The FBI knows who the MLB/Hunt Auctions consignor is, but they will not reveal his identity. One thing they know for sure is that the consignor’s story to Hunt Auctions head David Hunt is highly suspicious.  Hunt told the New York Times that his consignor, “consigned the items, saying that the letters had come from a grandparent’s estate.” That would mean that the consignor’s grandparents could have stolen the letters from NYPL themselves or, perhaps, may have purchased them from Barry Halper or some other person. So who was the Hunt consignor, and what is his story now?

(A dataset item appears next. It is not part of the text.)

or their axes, in r²SCAN+rVV10, PBEsol and the LDA: 20 changes are off by 23%, 24% and 25% of their mean size (mark 50%); the sign is right in 20, 20 and 20 of 20 (mark 80%). That passes. Scored again afterwards, with each polar cell's own permittivity: 20 changes are off by 24%, 26% and 25% of their mean size; the sign is right in 20, 19 and 20 of 20.", "1/ε with doping or alloying, in rutile, perovskites and MgO, where Al in rutile has only a sign, in r²SCAN+rVV10, PBEsol and the LDA: 7 changes are off by 132%, 122% and 137% of their mean size (mark 50%); the sign is right in 8, 6 and 7 of 10 (mark 80%). That misses. Scored again afterwards, with each polar cell's own permittivity: 7 changes are off by 62%, 72% and 62% of their mean size; the sign is right in 8, 7 and 7 of 10.", "SrTiO₃'s permittivity between ±1 MV/cm at room temperature, from a fit that is probably extrapolated, and which of two directions in rutile a field lowers more, in r²SCAN+rVV10, PBEsol and the LDA: 1 value is off by 39%, 54% and 17%, or with signs 39%, 54% and 17% (mark 30%); the sign is right in 1, 1 and 1 of 1 (mark 100%). That misses.", "Undoped oxides' soft modes at room temperature, in r²SCAN+rVV10, PBEsol and the LDA: 11 values are off by a mean 17%, 27% and 15%, or with signs −14%, −27% and −9% (mark 15%). That misses.", "Undoped oxides' lattice constants at room temperature, in r²SCAN+rVV10, PBEsol and the LDA: 12 values are off by a mean 0.2%, 0.3% and 1.2%, or with signs −0.2%, −0.3% and −1.2% (mark 0.5%). That passes.", "Undoped oxides' optical permittivity, which for the first method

When contacted, David Hunt, president of Hunt Auctions, said he was, “not at liberty to discuss the identity of his consignor.”  Hunt also stated he has been cooperating with the FBI in the course of their year-long investigation.

In September of 2009, presented the FBI with a report detailing the findings of our independent investigation into the missing Harry Wright Letters. The report included unimpeachable evidence unearthed in Cornell University’s “Seymour Papers,” which proved that many other letters in the 2009 MLB/Hunt Auction were, in fact, stolen from the NYPL’s Spalding Collection, as well as other letters sold by Barry Halper and Sotheby‘s in 1999. (See original report pages below.)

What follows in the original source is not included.